A growth model of professional development with coaching at its heart

How does your school enable you to grow? When your colleagues are asked this, what do you think they’ll say?

About a year and a half ago I was asked this question and whilst I was able to speak confidently and thoroughly about all the opportunities, support and development we offer our staff at Wapping High School it highlighted to me that there was a need to explicitly bring our three pillars of development and growth into alignment;

  1. Performance management; an essential document which showcases teacher progress throughout the year linked to targets;
  2. Coaching; training our staff to become coaches and active listeners, enabling those they coach to find their own solutions to problems of practice;
  3. Our professional development programme; keeping up to the date with the most effective pedagogy and strategies to support student learning.

One challenge we faced was that teachers would find professional development sessions stimulating and relevant but not all be able to implement ideas and new knowledge into their classroom practice. This gap between research and practice, is also referred to as the “knowing–doing gap,” (Knight et al, 2013). It was from this space that our Professional Development and Coaching Programme was born.

So what is it and what is our goal?

The Professional Development and Coaching (PDC) Programme aims to provide passionate teachers with the development opportunities they need to support learning through coaching.

We knew that one of the most effectives ways we could develop practice was through feedback on real teaching, as this can provide teachers with the critical feedback they need to improve. Whilst we recognise that there is room for quality assurance based lesson observation in school we cannot deny that this form of feedback is usually infrequent and for different a purpose: evaluation as opposed to development of pedagogy and practice. We also felt that learning and teaching should not just be about accountability. It should be about providing precise feedback, which in return will lead to improvement, reduce stress and enhance satisfaction and as a result, wellbeing. Placing staff in triads with at least one experienced coach meant that we could enable teachers to receive more frequent feedback through low stakes observations.

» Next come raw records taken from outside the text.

Computed values

HSE06 run on high-pressure clinoenstatite (MgSiO3) [C2/c], C substituting for Si, 1 in 8 finished: substitution energy = 6.13 eV
PBEsol run on ScPt₂Zn [No. 194], neutral interstitial Sc (Scᵢ), 32-atom simulation cell finished: density of states within about 0.4 eV of the Fermi level = 0.411 states/eV per atom
HISS+SOC run on Pb₂SSe(110) [No. 141], slab thickness = 10.6 Å finished: electron affinity = 4.78 eV
TPSS run on HfSiC₂ [No. 115] finished: computed gap between filled and empty levels = 0.000 eV
r2SCAN run on MgZn₃O₄(010) [No. 11], slab thickness = 4.5 Å (remark: doubtful: the gap is so narrow that the bands may be crossed or inverted) finished: computed band gap = 0.05 eV; vs measured: Mg0.25Zn0.75O (alloy, wurtzite, P63mc): band gap = 3.8 eV (film, 300 K, optical absorption)
PBEsol run on Hg₂Zn₂STe₃(010) [No. 8], slab thickness = 6.5 Å finished: computed smallest direct gap = 1.419 eV
PBEsol+DMFT run on D03 Fe3Ga [Fm-3m], Zn substituting for Ga, 1 in 8 finished: largest lasting moment of a d shell in the paramagnet = 2.352 μB, largest instantaneous moment of a d shell = 2.629 μB
r2SCAN run on ZnIn₂VO₆ [No. 1], neutral vacancy on the In sublattice (v_In) (site 1 of 2), 30-atom supercell, referenced to the pure elements finished: formation energy = 2.68 eV
PET-MAD-S 1.6+D3(BJ) (machine-learned potential) run on KBr3 [R-3m] finished: formation energy = -1.17 eV per atom
HSEsol run on RhAuIn₄(101) [No. 123], slab thickness = 3.7 Å (remark: doubtful) finished: work function = 4.01 eV
PBEsol run on CsCl-type CaHg, Ga incorporated on the Hg sublattice (GaHg), substitution level 1/16 finished: substitution energy = 0.33 eV
MACE-MPA-0 (machine-learned potential) run on Mn₂FeGa [No. 225] finished: formation energy = -0.07 eV per atom
HSE06 run on Nb₅Co₅RuPt [No. 44] (remark: doubtful: it includes the strain energy of another functional's geometry) finished: formation energy = -0.28 eV per atom
r2SCAN run on CuGePSe [No. 160], neutral vacancy on the Ge sublattice (VGe), 28-atom supercell, referenced to the pure elements finished: formation energy = 1.91 eV
r2SCAN run on CuInSn [No. 166], neutral H in an interstitial position (Hᵢ), 24-atom simulation cell finished: largest shift of a host atom = 0.239 Å
r2SCAN run on tetragonal CeNbO₄(001), slab thickness = 11.2 Å finished: computed band gap = 0.36 eV; vs measured: CeNbO4 (C2/c): optical gap = 3.25 eV (from a fit with excitons, not a Tauc plot, at room temperature, by diffuse reflectance, on a powder)
PET-MAD-S 1.6 (machine-learned potential) run on LaZrGe [No. 139], Sn incorporated on the Ge sublattice (SnGe), substitution level 1/10 finished: substitution energy = 0.30 eV
r2SCAN run on SnSi3O8 [P3] finished: formation energy = -2.63 eV per atom
PBEsol run on CsTlI4 [P21/c] finished: formation energy = -0.92 eV per atom
OFR2 run on Sc₅Ag₄In [No. 123] finished: density of states within about 0.2 eV of the Fermi level = 0.767 states/eV per atom
HISS run on Pd₅In [No. 155], neutral vacancy on the In sublattice (VIn), 24-atom simulation cell finished: density of states within about 0.4 eV of the Fermi level = 0.784 states/eV per atom
r2SCAN run on ScInN₂ [No. 15], neutral interstitial N (Nᵢ), 32-atom simulation cell finished: largest shift of a host atom = 0.642 Å
PBEsol run on Ta₂NiGe(001) [No. 11], slab thickness = 13.1 Å finished: work function = 4.00 eV
r2SCAN run on Zr₄TiSn₃O₁₆ [No. 25] (remark: doubtful: the cell and its end members may not have kept one structure) finished: energy of mixing from ZrTiO4 and ZrSnO4 in the Pmma structure = 1.772 meV/atom
r2SCAN run on Mg2NiBr6 [C2/m], Cl substituting for Br (next to 2 Mg and 1 Ni), 1 in 18 finished: net spin moment of the cell = 6 μB, largest spin moment on one atom = 1.565 μB
r2SCAN run on CoCuAl [No. 216], Zn incorporated on the Cu sublattice (ZnCu), substitution level 1/8 (remark: doubtful) finished: substitution energy = -1.64 eV
HISS run on K₂MnHgCl₆(110) [No. 2], slab thickness = 7.2 Å (remark: not the ground state; doubtful: it includes the strain energy of another functional's geometry) finished: surface energy = 0.06 J/m²
LDA run on MgMnRhPt(110) [No. 216], slab thickness = 4.3 Å finished: work function = 4.52 eV
HISS+SOC run on Hg₂Zn₃S₄Se(100) [No. 119], slab thickness = 3.9 Å finished: computed band gap = 3.09 eV
PBEsol run on RbNaCuAs [Ama2] finished: bulk modulus = 24 GPa
r2SCAN run on BaNb₅O₈ [No. 83], neutral vacancy on the Nb sublattice (VNb) (5-fold site), 28-atom simulation cell finished: mean outward shift of the defect site's first shell of neighbours = 0.108 Å, largest shift of a host atom = 0.218 Å
r2SCAN run on Ca2PtAl3 [P63/mmc], neutral B interstitial, 36-atom cell finished: largest shift of a host atom = 0.339 Å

So what does our new approach look like?

Staff were trained to only focus on one of the four domains recognised by the Great Teaching Toolkit Evidence Review, which identified the four priorities for teachers which will most improve student learning. Through coaching, staff select their one focus for a learning walk which takes place triannually during ‘open door fortnight’. The most important outcome of this is that the observer focuses on providing precise feedback on one GLOW (a strength) and one GROW (an area for development). A bitesize action step is essential. We want to move away from a list of ‘areas of improvement’ and instead focus on the highest leverage action which will lead to the most improvement. Staff then have the opportunity to work in their triads further through coaching feeding into the next cycle of learning walks.

The recent NFER analysis of teacher voice showed that teachers’ autonomy over their professional development goals is most associated with higher job satisfaction. Using this research and linking this cycle of coaching, observations, and goal setting we move towards Performance Management Development; now a live document which provides the space to record and journal the learning and growth colleagues experience through the PDC programme. There is now a thread of growth running through the school as these three formerly separate processes no longer stand alone but overlap and intertwine, revisited throughout the year.

So, how do we support our colleagues to grow? We do so by providing learning opportunities both to build pedagogical expertise but also to visit classrooms and learn from one another. The psychological safety of the open door fortnight provides a space to receive feedback which is precise and actionable. Staff then have the autonomy to choose what they develop and the satisfaction of knowing that they are in charge of their own learning and growth.

I was inspired by a tweet I saw by Peps Mccrea:

If I could claim this as an outcome for the PDC programme I would. By investing our energies into focusing on improving teachers, not evaluating them, we are more likely to improve the outcomes and life chances of our pupils.